RBL Bank, which derives 18 per cent of its loan portfolio from credit cards, is expecting new plastic issuances to halve and a fall in spends as well in FY21, but is confident of the overall revenues from the segment remaining intact, a senior official has said.

However, the economic climate will result in an increase in credit costs, or money being set aside for possible loan losses, by over 30 per cent in the cards segment, the official told PTI.

Usually, banks have a lower reliance on the credit cards segment for their advances because it is an unsecured product, but its Segmental head Harjeet Toor said the bank has been using a slew of analytics capabilities to grow in the category without increasing its delinquencies.

 

He explained that revenues will be stable largely on the back of the three month moratorium in loan repayments announced by the RBI, as interests keep getting compounded for the non-payees, adding to its overall income.

Nearly a fourth of its overall credit card portfolio of Rs 10,500 crore has opted for the moratorium, he said.

"Our revenues are split evenly between fees and interest income.
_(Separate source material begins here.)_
Computed values

Within r2SCAN meta-GGA, La4AlN3 (I4mm) is found to have a cell volume per atom of 20.9 Å3/atom. Within r2SCAN meta-GGA, the (110) facet of Ba2RhH6 (I4/mmm) is found to have a surface energy σ of 0.44 J/m². Within r2SCAN+rVV10, RaBa(O2)2 (Pnma) is found to have a volumetric mass density of 6.89 g cm⁻³, an energy relative to competing phases of 17 meV/atom and an atomization energy per atom of 4.61 eV per atom. Sc5Os4Ga (Cmmm) was studied in r2SCAN meta-GGA, where its magnetic moment equals 0.00 μB per atom. Within HSE06 hybrid DFT, Mg3WO6 (I4/mmm) is found to have a calculated bandgap of 1.42 eV. Sr2ZnTaO5F (Pc) (ion: Mn2+) was studied in a hybrid's calculation of manganese's light (HSE06 ΔSCF on r2SCAN+U's structure, scaled to measurement), where its Eem(Mn²⁺) equals 1.58 eV. Within r2SCAN meta-GGA, CsLuHf2O6 (P-31m) is found to have a calculated Eg^dir of 4.95 eV. Sr3Pr4O9 (C2/m) was studied in HSE06 hybrid DFT (remark: 4f levels left out), where its calculated Eg^dir equals 4.18 eV. Within HSE06 hybrid DFT, Ba2CdHfO5 (Pnma) is found to have a calculated Eg^dir of 3.50 eV. InSiAsO6 (P312) was studied in HSE06 hybrid DFT, where its cell volume per atom equals 9.9 Å3/atom. Within r2SCAN+U, Ba2NiNbO6 (P63mc) (remark: the crystal is unstable) is found to have an O2 release energy of 1.09 eV per molecule. Bi2Ti2O7 (Ima2) was studied in r2SCAN meta-GGA, where its cell volume per atom equals 13.0 Å3/atom. Within DD-r2SCANH with spin-orbit coupling, K4Mg2SiAs4 (I-42m) is found to have a calculated bandgap of 2.59 eV. MgBe2H6 (Ibam) was studied in r2SCAN meta-GGA, where its shear elastic modulus equals 10 GPa and its elastic modulus equals 26 GPa. NaIn2AlF6 (Fm-3m) was studied in r2SCAN meta-GGA, where its volumetric mass density equals 4.57 g cm⁻³, its energy relative to competing phases equals 49 meV/atom and its atomization energy per atom equals 4.34 eV per atom. Nb6AgBi (Cmcm) was studied in r2SCAN meta-GGA, where its magnetic moment equals 0.00 μB per atom.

What we will lose on fees like lower spends, cross-sella and penalty for delayed payments, we will recover through an increase in interest. We expect revenues to be stable," he said.

According to an investor presentation, in FY20, fees from credit cards contributed Rs 942.3 crore, accounting for 54 per cent of the overall core fee income, which suggests that overall revenues from the credit card to be in the vicinity of Rs 1,900 crore.

As a prudential measure, the bank locks up the ability to use the cards for newer spends in cases of those customers who have opted for the moratorium, Toor said, adding that only 13 per cent of the customers by number have opted for the RBI-announced relief and sounded confident of it to come down even if the moratorium is extended.

In FY21, it expects to sell only over 5 lakh credit cards as against the 13 lakh earlier, Toor said, adding that it has to wait for a few months before the market actually settles down.

In April, there was negligible new acquisitions and the overall portfolio remained at 28 lakh cards, he said, adding that it will be slow in expanding the base at least till the post-monsoon festivities.

With over 60 per cent of its customers being a resident of the 'red zones', spends have also taken a hit, Toor said, pointing out that spends on aspects like groceries and utilities have held on.

In FY21, the bank expects a 12 per cent dip in overall spends, through which it derives an interchange fee, as per the investor presentation.

Toor said the reduction in spends will not be very pronounced because the bank does not depend on discretionary spending categories like restaurants and cinema which are likely to be affected more.

Uptick in spends will be seen as and when the lockdown eases, he said, adding that operating leverage will be a key driver of profitability.

From a portfolio quality perspective, he said the credit costs will be up by 30-60 per cent due to the overall climate, but added that it has been using a host of levers to reduce it delinquencies.

Its overall gross non performing assets from the cards business reduced to 1.2 per cent in March as against 1.67 per cent, he said, adding that its delinquencies are 27 per cent lower than peers.

It uses strategies like age group, where it focuses on those above 30, tie-ups with brands like Bajaj Finance and Zomato to give it data analytics, and also avoiding fresh to credit card segment people to keep the NPAs under check, he said.